**THE PROBLEM**
In the article below about Obama's rally remarks on Hillary Clinton, find the quotation that begins "This choice actually is pretty clear" and list the three things that, according to Obama, many of the Republicans the nominee is running against said about him.

--- DOCUMENT SECTION ---

Democratic presidential nominee Hillary Clinton is the only candidate in the race to the White House who has devoted her entire life to the people of America, outgoing US President Barack Obama has said.
"There's only one candidate in this race who has devoted her entire life to lifting up that better America -- and that is next President of the United States, Hillary Rodham Clinton. She's the right person. She's the right person at the right time," Obama, 55, said at an election rally in Raleigh, North Carolina.
He said Clinton's opponent was someone whom his own party leaders in the past had declared a con artist.
"This choice actually is pretty clear, because the guy that the Republicans nominated -- even though a bunch of them knew they shouldn't nominate him -- the guy they nominated who many of the Republicans he is running against said was a con-artist and a know-nothing and wasn't qualified to hold this office," Obama alleged.
"This guy is temperamentally unfit to be Commander in Chief and he is not equipped to be President. This should not be a controversial claim. It really shouldn't. It's strange how, over time, what is crazy gets normalized and we just kind of assume, well, you know what, he said a hundred crazy things, so the hundred-and-first thing we just don't even notice," he said.
Obama said the US could not afford a President who suggests that America should torture people or that it should ban entire religions from the country.

--- RECORDS SUPPLIED ---

Simulation summary

vdW-DF-cx run on ZnAlBO₄ [I-4, no. 82] finished: cell volume per atom = 10 Å^3/atom
r2SCAN run on Hf₄CN₃ [P4/mmm, no. 123] finished: unit-cell parameter a = 3.221 Å, c = 9.110 Å, mass per unit volume = 13.49 g/cm^3, avg. NN distance rNN = 2.253 Å
r2SCAN+rVV10 run on CaFeO₂ [C2/m, no. 12] finished: cell volume per atom = 12 Å^3/atom; vs observed: CaFeO2 (P4/mmm): volume 12.69 Å³/atom (diffraction)
PET-OMat-S (machine-learned potential) run on Zr2NbMoN4 [Pmm2] finished: lowest Γ-point phonon frequency excluding acoustic modes (imaginary reported as negative) = 126.6 1/cm
TM run on Zr₃TiPd₂ [Amm2, no. 38] finished: mean density of states in a window of roughly ±0.4 eV centred on EF = 0.755 states/eV per atom, mixing energy relative to Zr₂Pd and Ti₂Pd in the I4/mmm structure = 26.14 meV/atom
LDA run on In₃Ga₂P₃Sb₂ [R3m, no. 160] (remark: doubtful: it includes the strain energy of another functional's geometry) finished: heat of formation = -0.1 eV/atom
HSE06 run on SrAg₂Cu [R3m, no. 160] finished: theoretical bandgap = 0.0 eV
PBEsol run on Nb₄B₂SnS [P-6m2, no. 187] finished: B0 = 180 GPa
PET-MAD-S 1.6 (machine-learned potential) run on SrCa₃Li₂ [P4mm, no. 99] (remark: without LO-TO splitting) finished: ω_max(Γ) = 255 1/cm
PBEsol run on Sr₂MnO₂F₂ [I4/mmm, no. 139], using the Sr₂CuO₂F₂ cell parameters finished: lowest Γ-point phonon frequency excluding acoustic modes (imaginary reported as negative) = 122.8 1/cm
HSE06 run on Sr3SSe2 [P-3m1] finished: theoretical lowest direct bandgap = 3.726 eV, orientationally averaged effective hole mass (harmonic average) = 0.499 m_0
PBEsol run on V₆PtSi [Pm-3, no. 200] finished: heat of formation = -0.5 eV/atom
PET-OMat-S (machine-learned potential) run on Ag₃Ga [Pm-3m, no. 221], +1.6% (111) biaxial strain (remark: without LO-TO splitting) finished: ω_max(Γ) = 146 1/cm
vdW-DF-cx run on Cd₂SeO [P-4m2, no. 115] finished: cell volume per atom = 21 Å^3/atom
HSE12+SOC run on La₂RhCuC [P4/mmm, no. 123], using the La₂RhAuC cell parameters finished: mean density of states in a window of roughly ±0.2 eV centred on EF = 0.316 states/eV per atom
r2SCAN50 run on PbGe8Si3 [P3m1], at 4 GPa finished: theoretical bandgap = 1.8 eV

---

**RESPONSE AREA**
- He was a con-artist.
- He was a know-nothing.
- He wasn't qualified to hold this office.